Are we supposed to pretend that slavery did not happen; that the genocide of Native Americans did not occur; and that the ghastly Holocaust was somehow a figment of our imagination? Are we to gloss over or, worse yet, purge history of these ugly occurrences in the name of political correctness? I think not!

We must allow ourselves to examine these atrocities in the bright light of historical interrogation and help students exercise their historic imagination in both a backward and forward direction. Here, we would do well to remember the words of Maya Angelou, who astutely observed that, “History, despite its wrenching pain, cannot be unlived, but if faced with courage, need not be lived again.”

I firmly believe that our campuses cannot afford to devolve into learning environments where students are shielded from uncomfortable truths and force-fed banalities that only serve to promote a hollow form of patriotism and an uninformed grasp of history that serves no constructive purpose. Again, our students may enter college with many uninformed and narrow perspectives and predilections.

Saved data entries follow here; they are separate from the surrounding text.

First-principles data

Q: What does ωB97M-V//ωB97X-D3(BJ) give for dissociative electron ionisation of an isolated PCl2(NCO) molecule into PCl2⁺, neutral NCO and 2 outgoing electrons (remark: not checked against measurements)?
A: The thermochemical threshold at 0 K is 12.09 eV.

Task: estimate the B2GP-PLYP-D3(BJ)//ωB97X-D3(BJ) result for the gas-phase dissociative electron attachment e⁻ + Co(tBu-dad) → Co⁻ + tBu-dad (tBu-dad: 1,4-di-tert-butyl-1,4-diazabutadiene) (remark: not checked against measurements; a ground state's spin is unsure).
Answer: thermochemical threshold at 0 K 1.21 eV

Task: estimate the B2GP-PLYP-D3(BJ)//ωB97X-D3(BJ) result for the gas-phase DEA reaction TaO(OH) + e⁻ → Ta(OH)⁻ + O (remark: not checked against measurements).
Answer: thermochemical threshold at 0 K 7.88 eV

Q: What does CCSD(T)//ωB97X-D3(BJ) give for the gas-phase dissociative ionization e⁻ + EtOH → CH2OH + CH3⁺ + 2 e⁻ (parent molecule: ethanol)?
A: The thermochemical threshold at 0 K is 13.48 eV.

Q: What does CCSD(T)//ωB97X-D3(BJ) give for the gas-phase dissociative electron attachment e⁻ + WO2I2 → WO2I⁻ + I (remark: not checked against measurements; some of this molecule's thresholds have a large triples correction; includes a large, rough spin-orbit shift)?
A: The thermochemical threshold at 0 K is 0.57 eV.

Q: What does CCSD(T)//ωB97X-D3(BJ) give for the As(O)H⁺ (rearranged) + O + 2e⁻ channel in the electron ionization of gas-phase AsO2H (remark: not checked against measurements)?
A: The thermochemical threshold at 0 K is 11.95 eV.

Q: What does B2GP-PLYP-D3(BJ)//ωB97X-D3(BJ) give for the gas-phase dissociative electron attachment e⁻ + BH2(NMe3) → BH2⁻ + NMe3 (remark: not checked against measurements; a ground state's spin is unsure)?
A: The thermochemical threshold at 0 K is 1.47 eV.

Q: What does CCSD(T)//ωB97X-D3(BJ) give for the gas-phase dissociative electron attachment e⁻ + SiH2(NEtMe) → SiH2⁻ + NEtMe (remark: not checked against measurements)?
A: The thermochemical threshold at 0 K is 1.88 eV.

First-principles data

Hf2N (space group R-3m) by PBEsol => lattice parameter along the a axis 3.194 Å, c 15.39 Å, density 13.59 g cm⁻³, mean nearest-neighbour distance 2.216 Å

Still, our quintessential goal must be to sharpen their critical awareness and deepen their human sensibilities so they might graduate as defenders and “architects” of 21st-century democratic reforms. Thus, our pedagogical responsibilities do not reflect a shift to the left but rather a full-throated reaffirmation and contemporary expression of our most cherished democratic ideals.

It seems like more and more people are increasingly convinced that a college education makes a person think “too much” and that professors bring too many of their personal views to the classroom — challenging students to wrestle with previously held views that could have been shaped by undue exposure — as mine once were.

In essence, it seems as if large swaths of our leaders and citizens are advocating for a more homogeneous and somewhat “dumber” nation. What sense does that make?

Our nation is in danger of stifling one of its most precious resources — higher education — when elected officials in particular view campuses in the same way they view their political parties. Critical thinking and open dialogue serve the common good. Diversity of opinion is a highly valued trademark of any viable college or university.

If or when those opinions are shaped or buttressed by misinformation, alternative facts and half-truths, it is the responsibility of conscientious learning communities to challenge them and not be hesitant or trepidatious in doing so. That is why we in the academy consider academic freedom to be essential to the boundless search for knowledge and truth. After all, the freedom to pursue inquiry without reprisal from governors, state legislators or the courts is the sine qua non of the university professor.

In retrospect, I am so happy that many of my college professors put so much editorial red ink on some of my earlier papers. Today, I can only blush when I recall the many unfounded assertions, half-baked arguments and abject gibberish that I submitted for their critical review.

But hope springs eternal, and today I am grateful for having discovered the power and majesty of books and the indispensable necessity for reasoned discourse.

When colleges do what they are supposed to do and expose students to history, philosophy, science and the humanities, reinforced with concepts and constructs of scientific inquiry, we are doing our jobs well. But when we think we can no longer do such and turn colleges into low-calorie, nutrient-free knowledge campuses, we can only expect an intellectually impoverished nation.